Junta is to close about 25 camps of Internationally Displaced Persons (IDPs) in Kachin State which is a Christian Majority state in Myanmar. As a result, more than 11,000 people will be in the lurch.
The army has reportedly ordered their inhabitants to leave by March-end, according to local sources.
The camps house more than 11,000 people and have been run by Catholic and Baptist churches since 2011, according to the UN Office for the Coordination of Humanitarian Affairs.
The inhabitants were given three options — to return to their places of origin, to move to a new resettlement area, or make their own arrangements, the sources said.
Myanmar’s transition from full military rule started in 2011, spurring hopes of democratic reforms. But the military, known as the Tatmadaw, maintained control over much of the civilian government, and ethnic armed outfits, comprising Buddhists and Christians, resisted it.
According to UCA News, more than 101,500 people are staying in camps in Kachin State, including 11,900 people who were displaced by the military coup in 2021, the UNHCR, the UN refugee agency, said in a report on 16 February.
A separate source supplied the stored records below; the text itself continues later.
DFT results

We ran DFT (PBEsol) on tetragonal BiNb₂Ge₂Sb [P4mm, No. 99] (-1.6% (100) biaxial strain) and found that its atomic volume is 18.9 Å³/atom.
When Hf2CN [R-3m] (+3% biaxial strain in the (11-20) plane, other dimensions held) is calculated with r2SCAN meta-GGA, the avg. NN distance r_NN is 2.315 Å, the minimum first-shell distance around C is 2.307 Å and the maximum distance from C to its first-shell neighbors is 2.331 Å.
We ran DFT (PBEsol) on tetragonal Pb₂TiRuO₆ (lead titanium ruthenium oxide) [I4/m, No. 87] (+1.6% [001] uniaxial strain) and found that its atomic volume is 12.1 Å³/atom.
We ran DFT-LDA on SnPtS4 [P-3m1] (+2.25% biaxial strain in the (0001) plane, other dimensions held) and found that its computed smallest direct gap is 1.112 eV.
When Mn2TeO6 [P42/mnm] (-2% uniaxial strain along [110]) is calculated with MACE-MPA-0 (machine-learned potential), the atomic volume is 11.5 Å³/atom.
We ran DFT (PBE) on monoclinic iron thiophosphate [C2/m, No. 12] (remark: not the ground state) and found that its net spin moment is 0.00 μ_B/atom.
When trigonal CrMoN₂ (chromium molybdenum nitride) [P3m1, No. 156] (-1% [11̄00] uniaxial strain) is calculated with DFT (PBE), the average transverse strain is 0.238 %.
We ran DFT (PBE) on monoclinic copper(II) pyroarsenate [C2, No. 5] (-1% (100) biaxial strain) (remark: not the ground state) and found that its computed band gap is 0.00 eV.
When monoclinic Li₅ZrP₃ (lithium zirconium phosphide) [C2/c, No. 15] is calculated with PET-OMat-S (machine-learned potential), the B_0 is 47 GPa.
We ran r2SCAN meta-GGA on tetragonal Ca₃Cu₂O₄Cl₂ [I4/mmm, No. 139] (-2.4% [001] uniaxial strain) and found that its atomic volume is 14.1 Å³/atom.
When Ni2Sn [P63/mmc] is calculated with PET-OMat-S (machine-learned potential), the elastic stiffness coefficient c44 is 24.44 GPa, the isotropic Poisson ratio (VRH) is 0.380, the longitudinal wave speed c_L in a polycrystal is 4.661 km/s, the aggregate shear-wave velocity V_S is 2.054 km/s and the Debye temperature from elastic wave velocities is 286.5 K.
We ran SevenNet-0 (machine-learned potential) on CuCrTe2 [P-4m2] (-1% uniaxial strain along [100]) and found that its atomic volume is 27.9 Å³/atom.
When wurtzite gallium(III) arsenide [P6₃mc, No. 186] is calculated with DFT (PBEsol), the cell length a is 3.988 Å, the lattice parameter c is 6.574 Å, the ρ_calc is 5.305 g cm⁻³, the avg. NN distance r_NN is 2.447 Å, the minimum first-shell distance around Ga is 2.447 Å and the maximum distance from Ga to its first-shell neighbors is 2.459 Å. In the lab, GaAs (P63mc) shows a = 3.989, c = 6.564 Å (powder). In the lab, GaAs (zincblende, F-43m) shows a density of 5.32 g/cm³ (300 K).
We ran DFT (PBE) on tetragonal YGe₂NbO₈ [I4̄, No. 82] (remark: doubtful) and found that its reciprocal of the direction-averaged inverse hole effective mass is 1.635 m0.
We ran GFN1-xTB (tight binding) on wurtzite beryllium telluride and found that its elastic stiffness coefficient c44 is 49.74 GPa.
When orthorhombic Sn₅Ge (tin germanide) [F222, No. 22] (-3% (001) biaxial strain) is calculated with DFT (PBEsol), the maximum distance from Ge to its first-shell neighbors is 3.021 Å and the out-of-plane strain ε_⊥ for the (001) orientation is 2.643 %.
We ran PW91 on hexagonal ScCdGe (scandium cadmium germanide) [P6₃mc, No. 186] (remark: doubtful: it includes the strain energy of another functional's geometry) and found that its formation enthalpy is -0.33 eV per atom.
We ran DFT (PBE) on trigonal In₄AlBN₆ [P3m1, No. 156] (at a pressure of 12 GPa) and found that its computed smallest direct gap is 0.223 eV.
When tausonite (strontium titanium oxide) (+4.5% (001) biaxial strain) is calculated with HSE06 hybrid DFT, the computed smallest direct gap is 3.516 eV. Experiment gives unstrained SrTiO3 (perovskite, Pm-3m) a smallest direct gap of 3.75 eV (ellipsometry).
We ran MACE-MPA-0 (machine-learned potential) on hexagonal Pt₄GeSn [P6̄m2, No. 187] and found that its atomic volume is 16.6 Å³/atom.
We ran PBE+U on rhombohedral CsMn₂O₃ (cesium manganese oxide) [R3̄m, No. 166] and found that its formation enthalpy is -1.79 eV per atom.
When gray tin (elemental tin) is calculated with GFN1-xTB (tight binding) (remark: without LO-TO splitting), the highest Γ-point phonon frequency is 213 1/cm. In experiments on Sn (diamond cubic (alpha-Sn), Fd-3m), the highest zone-centre phonon is 198 cm⁻¹ (film, 300 K, Raman spectroscopy).
When tetragonal Mo5Si3 [I4/mcm] is calculated with DFT (PBE), the ρ_calc is 8.135 g cm⁻³, the avg. NN distance r_NN is 2.519 Å, the cell length a is 9.675 Å, the lattice parameter c is 4.919 Å and the mean Si-site bond distance (CN = 10) is 2.638 Å. As measured, it has a density of 8.24 g/cm³ (tetragonal) and a = 9.643, c = 4.91 Å (D8m).
We ran r2SCAN meta-GGA on monoclinic Pd₂Ni₆Ge₇Si [Pm, No. 6] (-1% (001) biaxial strain) and found that its computed band gap is 0.00 eV.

The state’s 1.7 million people are mainly Christians, including 116,000 Catholics.
The military junta has also reportedly ordered IDPs in the camps in northern Shan, Chin and Rakhine states to return to their native places.
More than 1,619,000 people have been uprooted across the country, with more than 328,000 people displaced since the military coup on 1 February 2021, according to the latest UNHCR report.